▶ Exercise instructions
According to the passage on rootedness amongst the Powers, approximately how much did the building where the conference is held cost?

Interestingly, this is one of the points where Marxist and post-Marxist scholars like Karl Marx, Etienne Balibar, Michael Hardt and Antonio Negri find come ground with Orthodox and Trinitarian theologians like John Zizioulas, Jurgen Moltmann, and Miroslav Volf. No one of us is simply an isolated ‘I'; rather, the core of all of us is a network of social relations. Now there are many fancy ways of saying this, we could refer to this philosophically as a ‘transindividualist ontology’ or theologically as a type of ‘perichoresis’ but we can illustrate this point more easily by drawing to mind 1 Jo 4.8, which tells us that ‘God is love’. This means that the very being of God is found in the way in which God inhabits particular social relations. This, then, also explains why the call to love is not simply a call to one action amongst others, but a call to fulfill our identity as humans – loving is the way of being for which we have been created.
I hope, then, that my first point is clear: both corporately and as individuals we are all constituent members of the Powers and participate in their death-dealing ways. This is true of us regardless of how much we adopt the rhetoric of being ‘radical’, ‘counter-cultural’, or ‘emergent’, and regardless of whether or not the Church we attend bills itself as ‘a church for people who aren’t into church’.
Indeed, I cannot resist using this conference itself as an illustration of how at home we are with the Powers. Here we are paying what amounts to more than one month’s wages for half the world’s population, to attend a one-day for-profit conference, at a location that requires those in attendance to own or have access to cars, in a building that cost approximately $12 million dollars, in one of the wealthiest cities in Canada where the median income is almost 2.5 times the national average. Consequently, despite our rhetoric, it should be clear to us as to whose side we are on.
2. Our Rootedness Amongst the Powers is that which Makes Us Impotent
Having established our rootedness amongst the Powers, I now wish to emphasize that it is precisely this rootedness that prevents us, regardless of our intentions, from producing any meaningful social change. While it may sound contradictory to assert that the closer we are to the Powers, the more powerless we become, I believe that this is, indeed, the case. This is so for a few reasons.

▶ Dataset section

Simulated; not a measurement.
{"formula": "DyOF", "space_group": "R-3m", "property": "point defect", "of": {"defect": "S on F's site"}, "method": {"name": "HSE06 supercell at one k-point, with the atoms held where r²SCAN left them after a search in PBEsol, and corrected for its size", "program": "VASP 6.6.1, with our DFT code for the band gap and the permittivities, and pydefect 0.10.1 for the correction"}, "notes": ["Charges from +3 to −1 were calculated, in a supercell of 66 atoms whose images lie 10.0 Å apart. There, at one mean-value k-point, away from Γ, VASP relaxed 19 defect structures with PBEsol, and then, with r²SCAN, the best at each charge that the defect held. A relaxation stops, often at its first step in the second functional, once it is predicted to gain under 4 meV more in the first or 8 meV in the second, and that gain is counted. One that runs out of steps may have up to 50 meV left. The size correction (after Kumagai and Oba) uses a static permittivity of 11.8 to 12.5 by axis.", "The remaining notes are on the crystal's structure and ground state.", "Dy is calculated as trivalent, with its 4f electrons held in the core, so their moment and levels are left out. Its PAW file is pslibrary's, regenerated with an added f projector that was set by agreement with VASP.", "The gap in r²SCAN is usually too narrow, but the 4f levels that are left out, above all Pr's and Tb's, can really lie inside a wide gap, and make the real one narrower still."], "caution": "Some of these results are doubtful; see the notes after them.", "values": {"host_band_gap_eV": 6.66, "stable_charges": [3, 1, -1], "further_charges_may_be_stable": true, "transition_levels": [{"charges": "+3/+1", "above_valence_band_eV": 1.94, "below_conduction_band_eV": 4.73}, {"charges": "+1/-1", "above_valence_band_eV": 2.44, "below_conduction_band_eV": 4.22}]}, "structure": {"cell": {"a": 3.789, "c": 18.845}, "sites": [["Dy", "6c", 0, 0, 0.2417], ["O", "6c", 0, 0, 0.1213], ["F", "6c", 0, 0, 0.3696]], "relaxed_in": "r²SCAN", "starting_structure": "a calculated one from the Materials Project"}, "ground_state": {"method": "r²SCAN", "program": "our DFT code", "energy_above_hull_meV_per_atom": 0, "magnetic_order_without_4f_moments": "none"}, "notes_on_the_results": {"notes": ["VASP then ran HSE06 on five of the defect's structures and on the perfect cell, with the atoms held. Those are the states that were stable in r²SCAN or might become so, and the hybrid hasn't tested any other charge. The valence-band top is the perfect cell's highest level, moved by r²SCAN's step from its k-point to the true top, and the gap of 6.7 eV is HSE06's by our DFT code. The 4f electrons of Dy are held in the core, so any band edge, level or trapping that they would bring is left out.", "As the Fermi level rises through the gap, the defect's charge goes from +3 to +1, then −1. (+3/+1) lies 1.94 eV above the valence-band top and 4.73 eV below the conduction-band bottom. It takes more than one electron at once (negative U), and there the charge +2 lies 0.59 eV higher. (+1/−1) lies 2.44 eV above the valence-band top and 4.22 eV below the conduction-band bottom. It takes more than one electron at once (negative U), and there the charge 0 lies 0.32 eV higher.", "Counting from the valence-band top, the study from r²SCAN's energies, in the same gap, has (+3/+1) at 1.78 eV; (+1/−1) at 2.39 eV.", "At a charge of −1, it has 4 Dy at 2.48 to 2.55 Å, 3 F at 2.74 Å and 3 O at 2.88 to 2.91 Å, where F had 4 Dy at 2.42 Å, 3 F at 2.58 Å and 3 O at 2.71 Å. At a charge of +1, it has 1 O at 1.72 Å, 2 Dy at 2.54 Å and 2 F at 2.54 to 2.57 Å, where F had 4 Dy at 2.42 Å, 3 F at 2.58 Å and 3 O at 2.71 Å (of which 2 Dy are now 3.02 to 4.12 Å away, 2 O are now 3.69 Å away and 1 F is now 3.83 Å away), and lies 1.7 Å off the site. At a charge of +3, it has 2 O at 1.63 Å, 1 Dy at 2.57 Å and 2 F at 2.76 Å, where F had 4 Dy at 2.42 Å, 3 F at 2.58 Å and 3 O at 2.71 Å (of which 3 Dy are now 2.68 to 2.82 Å away, 1 O is now 2.93 Å away and 1 F is now 2.78 Å away), and lies 0.4 Å off the site, and 2 O atoms have moved 0.7 to 1.0 Å towards the defect's site.", "At a charge of +1, HSE06 leaves a force of 0.8 eV/Å, net of any in the perfect cell, on an atom, so that state might gain up to some tenths of an eV by relaxing.", "No charge more positive than +3 was calculated, though it may reach one, so a level may be missing. Only the nearest neighbours are listed, so longer bonds may be left out.", "HSE06 often makes so wide a gap too narrow, by a few tenths of an eV or, in the widest, by over 2 eV, so levels may lie further from one edge or both than is given, and one just inside the true gap may be missed."], "on_the_method": {"known_error": "Only two deep acceptors' levels were checked, which were 0.06 and 0.13 eV deeper than measured."}}, "run_times": {"this_property": ["Our DFT code, r²SCAN single point (6 atoms, 108 k-points): 5 s on 4 vCPUs (Intel Xeon).", "Our DFT code, HSE06 single point with band energies (6 atoms, 64 k-points, bands at 2 k-points): 18 s on 16 vCPUs (AMD EPYC).", "Our DFT code, r²SCAN single point with band energies (6 atoms, 256 k-points, bands at 4 k-points): 9 s on 4 vCPUs (AMD EPYC).", "Our DFT code, r²SCAN DFPT Γ-point phonons, permittivity and Born charges with their ground state (6 atoms, 108 k-points): 36 s on 4 vCPUs (AMD EPYC 9R45).", "pydefect, finite-size charge corrections, 24 runs: 2 to 3 s each on 4 vCPUs (AMD EPYC), summing to 59 s.", "Its runs, timed or not, include those on the perfect crystal, and the semilocal search for the defect's structures."]}}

▶ Result of the exercise
Approximately $12 million.